Unfortunately there are more serious problems out there.  The most serious of those problems is the growing appeal of secularism in our society.  It’s hard to communicate what that means and the appeal it has in a society as consistently religious as ours has been, but the possibility of secularism becoming this country’s favourite middle class religion is real–except for one trout in the milk…

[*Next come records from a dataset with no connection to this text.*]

orthorhombic W2MoSi6 [Fmmm] by LDA → DOS within ~0.4 eV of EF 0.124 states/eV per atom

Computed values

[GGA-PBEsol] BaCuAl2 (R-3m): ρ_0λ along c = 19.30 10⁻¹⁶ Ω m², Hill-averaged Poisson ratio = 0.241, longitudinal wave speed c_L in a polycrystal = 4.445 km s⁻¹, polycrystalline transverse sound velocity = 2.597 km s⁻¹, Debye temperature from elastic constants = 297.8 K
[GGA-PBEsol] LaSi2 (P6/mmm): ρ_0λ along c = 12.72 10⁻¹⁶ Ω m²
[r²SCAN] BaSr2AlO (P4/mmm), on the lattice of BaSr2InO: ρ_0λ along c = 29.84 10⁻¹⁶ Ω m²
[r²SCAN] LaZn3Si (I4mm): ρ_0λ along c = 32.10 10⁻¹⁶ Ω m²
[r²SCAN] tetragonal Au3Hf2Li (P4mm): ρ_0λ along c = 43.81 10⁻¹⁶ Ω m²
[r²SCAN] tetragonal CuLaSn3 (I4mm): ρ_0λ along c = 42.96 10⁻¹⁶ Ω m²
[r²SCAN] tetragonal AgCaMg (I4mm): ρ_0λ along c = 15.95 10⁻¹⁶ Ω m²
[GGA-PBEsol] tetragonal Al2RuW (P4/mmm): ρ_0λ along c = 15.08 10⁻¹⁶ Ω m²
Crystal, System, Method, Length of the defect's C-C bond [angstrom]
4H-CSi, "C_i–Ga_Si center, 4H structure, net charge +1, Cs-symmetric geometry", RPBE at r2SCAN's lattice, 1.263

Simulation summary

- Janus PtSSe [P3m1], freestanding sheet, 1 ML: optB88-vdW ΔH_f -0.33 eV per atom
- Zn4Si3GeN8 [P1], O substituting for N (site 6 of 8), 1 in 16: r²SCAN lattice constant a 5.097 angstrom, lattice parameter b 5.306 angstrom, cell length c 6.347 angstrom, ⟨d_NN⟩ (dopant site, 2-fold coordination) 1.733 angstrom, per-atom volume change ΔV/V_0 1.641 %
- Na3BSe3 [C2/c]: r²SCAN ΔH_f -0.97 eV per atom
- SnSi2Ge3 [P3m1], Bi_Sn center, 1/4 substitution: r²SCAN electronic density of states near the Fermi level (within about 0.4 eV) 0.153 states/eV per atom
- GaAlBP3 [Pm]: GGA-PBE m_h* (harmonic average over directions) 0.278 mₑ, energy of mixing ΔE_mix (reference states: Ga2BP3 and Al2BP3, both in space group Pm) 3.001 meV/atom
- Cd4S3O [Pm-3m]: DFT-LDA bulk modulus 103 GPa
- Mn2Zr Laves phase: GGA-PBEsol lattice constant a 4.857 angstrom, cell length c 8.094 angstrom, density ρ 8.079 g/cm3, average nearest-neighbour interatomic distance 2.555 angstrom, mean separation ⟨d⟩ between zirconium and its 16 closest neighbors 2.897 angstrom; vs experimental value: a = 5.03, c = 8.22 Å (MgZn2 type (C14))
- alpha-tin: GGA-PBEsol electronic density of states near the Fermi level (within about 0.4 eV) 0.088 states/eV per atom, maximum phonon frequency at Γ (simulation cell) 184.0 cm⁻¹
- SrTiSi2 [Pmc21]: GGA-PBEsol lattice constant a 3.668 angstrom, lattice parameter b 6.670 angstrom, cell length c 7.120 angstrom
- rocksalt lanthanum monotelluride [Fm-3m]: GGA-PBEsol electronic density of states near the Fermi level (within about 0.4 eV) 0.634 states/eV per atom
- LiFeO2 (lithium iron(III) oxide) [R-3m], (11-20) surface plane, 5.6 Å thin film: rigid-ion Morse (force field) E_surf 3.20 J/m2
- TiSSe [P6_3mc], freestanding sheet, number of layers: 5: PBE+D3(BJ) average nearest-neighbour interatomic distance 2.453 angstrom, distance between the outermost atomic planes 26.65 angstrom, average interlayer spacing 5.913 angstrom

DFT results

With r2SCAN+rVV10//rev-vdW-DF2, we obtain for the reaction hfac* → CHC(CF3)O* + CF3CO* on Ru(0001) (hfac: hexafluoroacetylacetonate) (remark: not checked against measurements) a reaction energy E_rxn, non-interacting separate adsorbates of 0.16 eV.
Calculations on the reaction Mo(Cp)* → Mo* + (Cp)* on Mo(110) with r2SCAN+rVV10//rev-vdW-DF2 (remark: this method puts whole depositions too far uphill) yield a reaction energy E_rxn, non-interacting separate adsorbates of -0.05 eV.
Calculated properties

| Formula | Symmetry | Case | Functional | Remark | Result |
|---|---|---|---|---|---|
| Pd2TeSeO6 | Cm, no. 8 | under uniaxial strain of +2% in the [010] direction | GW (G₀W₀@HSE06) | - | calculated smallest direct gap 3.129 eV |
| SrLiSn | P-6m2, no. 187 | - | MACE-MPA-0 (machine-learned potential) | without LO-TO splitting | top optical phonon 268 cm⁻¹ |
| ScMnGe | P-62m, no. 189 | - | SevenNet-l3i5 (machine-learned potential) | - | shear modulus (Hill average) 39.15 GPa; Young's modulus (Hill average) 103.9 GPa; elastic constant C11 140.9 GPa; elastic constant C12 67.05 GPa; elastic constant C13 86.92 GPa; elastic constant C33 143.7 GPa |
| TiAlO3 | R-3, no. 148 | - | mBEEF | - | net moment 0.20 μB per atom |
| BaOsSbO6 | P312, no. 149 | - | MS-B86bl | - | onset of strong absorption (10 per μm) 2.789 eV; reflectance at 589 nm 16.53 %; refractive index at 589 nm 2.370; extinction coefficient at 589 nm 0.005; refractive index at 193 nm 2.456; extinction coefficient at 193 nm 0.923 |
| PtTi4Al5 | P4/m, no. 83 | under uniaxial strain of -1.2% in the [001] direction | vdW-DF-C09 | - | density of states within about 0.2 eV of the Fermi level 0.610 states/eV per atom |
| Mg2Ge2P3As | C2 | - | DFT (PBEsol) | - | bulk modulus 65 GPa |
| Bi | Pnma | - | DFT (PBEsol) | - | density of states within about 0.4 eV of the Fermi level 0.503 states/eV per atom |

- NiPS in P2_13: r²SCAN (remark: the magnetic order is undecided) magnetic moment 0.19 Bohr magnetons per atom
- CoNi3N in Pm-3m: r²SCAN magnetic moment 0.63 Bohr magnetons per atom
- AlInSe3 in Cmc2_1: r2SCAN+rVV10 magnetic moment 0.00 Bohr magnetons per atom
- Cd2LaSbO6 in R-3: r²SCAN magnetic moment 0.00 Bohr magnetons per atom
- K2BrClF2 in Cm: r2SCAN+rVV10 magnetic moment 0.00 Bohr magnetons per atom
- HgSrOSe in R3m: LDA magnetic moment 0.00 Bohr magnetons per atom
- BiTb in Fm-3m: r2SCAN+rVV10 (remark: 4f moments left out) magnetic moment 0.00 Bohr magnetons per atom
- Ti4K2O9 in C2/m: r²SCAN magnetic moment 0.00 Bohr magnetons per atom
- GaZnON in Pmn2_1: r2SCAN+rVV10 magnetic moment 0.00 Bohr magnetons per atom
- AgHgAuS2 in P-1: r2SCAN+rVV10 magnetic moment 0.00 Bohr magnetons per atom
- K2CdF4 in I4/mmm: r²SCAN magnetic moment 0.00 Bohr magnetons per atom
- TaTi2O in R-3m: r²SCAN magnetic moment 0.00 Bohr magnetons per atom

First-principles data

Q: What does PBE+D3(BJ) give for the point defect V$_\text{Ga}^{0}$ (site 1 of 2) in γ-GaSe (R3m, #160) (64-atom supercell at +2% (0001) epitaxial strain)?
A: The calculated largest spacing between adjacent energy levels near the Fermi level is 0.454 eV and the calculated energy gap between occupied and unoccupied states is 0.000 eV.
Experimentally, undoped GaSe (R3m) has a band gap of 2.1 eV (Photoluminescence).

DFT results

bare (0001) face of ruthenium, reaction Hf(NMe2)4 → C8H23HfN4* + H* (by C-H scission; Hf(NMe2)4 = tetrakis(dimethylamido)hafnium) at a full inhibitor layer of butanethiol (bound by BuSH → C4H9S* + ½ H2; 5.7 per nm²), less one molecule per cell,, 1.57 nm² of surface per supercell by r2SCAN+rVV10 (remark: an unconfirmed saddle) => net Bader charge of the reacting Ru atom at the TS 0.01 e, net Bader charge of the reacting C atom at the TS 0.57 e, net Bader charge of the reacting H atom at the TS -0.21 e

compound; system; functional; average germanium–host bond length (germanium in the second atomic layer) [Å]; mean length of the Ge atom's bonds to the host (in the third atomic layer (between the dimer rows)) [Å]; mean length of the Ge atom's bonds to the host (in the fourth atomic layer (between the dimer rows)) [Å]; mean length of the Ge atom's bonds to the host (in the fourth atomic layer (under a dimer row)) [Å]; average Ge–host bond length for Ge in the sixth atomic layer [Å]; mean length of the Ge atom's bonds to the host (in the ninth atomic layer) [Å]
clean antimony-terminated silicon (001) surface, 2×1; neutral Ge atom on Si's site, 2.36 nm² cell; r²SCAN+rVV10; 2.50; 2.41; 2.41; 2.37; 2.39; 2.39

Calculations on Al₂GaInO₆ (R3) (uniaxially strained by +3% along [112̄0], zero transverse strain) with HSE06@PBE yield a theoretical smallest valence-to-conduction band gap at the same k-point of 4.515 eV.
With r²SCAN+rVV10, we obtain for ordered W₀.₂₅Mo₀.₇₅Se₃ (Pm) a theoretical smallest valence-to-conduction band gap at the same k-point of 0.433 eV.
With LAK, we obtain for Zr₂SrBaO₆ (Pmm2) (uniaxial strain ∥ [001]: +2.4%) a theoretical smallest valence-to-conduction band gap at the same k-point of 4.487 eV.
With HSEsol, we obtain for ordered Hf₀.₅Ti₀.₅O₂ (Pmn2₁) (P = 20 GPa) a theoretical smallest valence-to-conduction band gap at the same k-point of 4.215 eV.
With LDA, we obtain for LuScO₃ (P3m1) a theoretical smallest valence-to-conduction band gap at the same k-point of 3.871 eV.
With GGA-PBE, we obtain for MgSiSb₂ (Pna2₁) a theoretical smallest valence-to-conduction band gap at the same k-point of 1.002 eV.
Calculations on 4H-ZnSe (P63mc) (+3.6% biaxial strain in the (0001) plane) with GW (G₀W₀@PBE) yield a theoretical smallest valence-to-conduction band gap at the same k-point of 1.898 eV. Experimentally, ZnSe (F-43m) has a band gap of 2.7 eV (p-type).
With GGA-PBEsol, we obtain for cadmium thiogallate (Ga₂CdS₄) (uniaxially strained by +3% along [100], zero transverse strain) a theoretical smallest valence-to-conduction band gap at the same k-point of 1.996 eV. In the lab, unstrained Ga2CdS4 (thiogallate, I-4) shows a smallest direct gap of 3.25 eV (300 K, forbidden transition, optical).
Calculations on Ga₂AlInS₆ (Cm) (uniaxial strain ∥ [010]: +0.75%) with HSE06@PBE yield a theoretical smallest valence-to-conduction band gap at the same k-point of 2.585 eV.
Calculations on ordered Mg₀.₇₅Zn₀.₂₅O (Cmmm) with GGA-PBEsol yield a theoretical smallest valence-to-conduction band gap at the same k-point of 3.323 eV.
With GW (G₀W₀@PBE), we obtain for 1T-HfSe2 (P-3m1) a theoretical smallest valence-to-conduction band gap at the same k-point of 2.142 eV. Experimentally, it has a smallest direct gap of 2.02 eV (1T, reflectivity).
With GW (G₀W₀@PBE), we obtain for zinc-blende GaP (F-43m) (+3% shear strain between [110] and [001]) a theoretical smallest valence-to-conduction band gap at the same k-point of 2.515 eV. Experiment gives unstrained GaP (F-43m) a smallest direct gap of 2.74 eV.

That smelly fish is, of course, the current structure of American liberalism, embodied in the Democrat Party and the current Occupant of 1600 Pennsylvania Avenue.  Same Occupant got there with what we call in politics an “upstairs/downstairs” coalition.  The way you keep such a coalition together is through patronage, which has become a powerful force in American politics, one overlooked by the mind-numbing pundits with their prognostications based on elections past.  The upstairs–be that upstairs employed by the state or by the very wealthy–basically spreads enough money around the downstairs so that the latter will keep them in power.  They get those funds from those caught in the middle, whom the upstairs thinks will continue working as always while they are taxed and regulated without relief.  When same middle falls down the stairs and quits being a cash cow, your economy collapses and you have poverty.

What Evangelical and Mormon have come to realise–implicitly if not explicitly–is that it doesn’t matter who becomes the new middle class religion if there is no middle class.  We have to save the middle class before we can fight over it, among ourselves or with the secularists.

That, ultimately, is the glue that holds the Republican Party’s hostile religious groups together.  To succeed we must convince a critical mass of the American people that it’s still possible to succeed by merit in a real economic system, and stacked against patronage that won’t be easy.  Whether this new-found unity will be enough to make the difference in November will be one for the record books.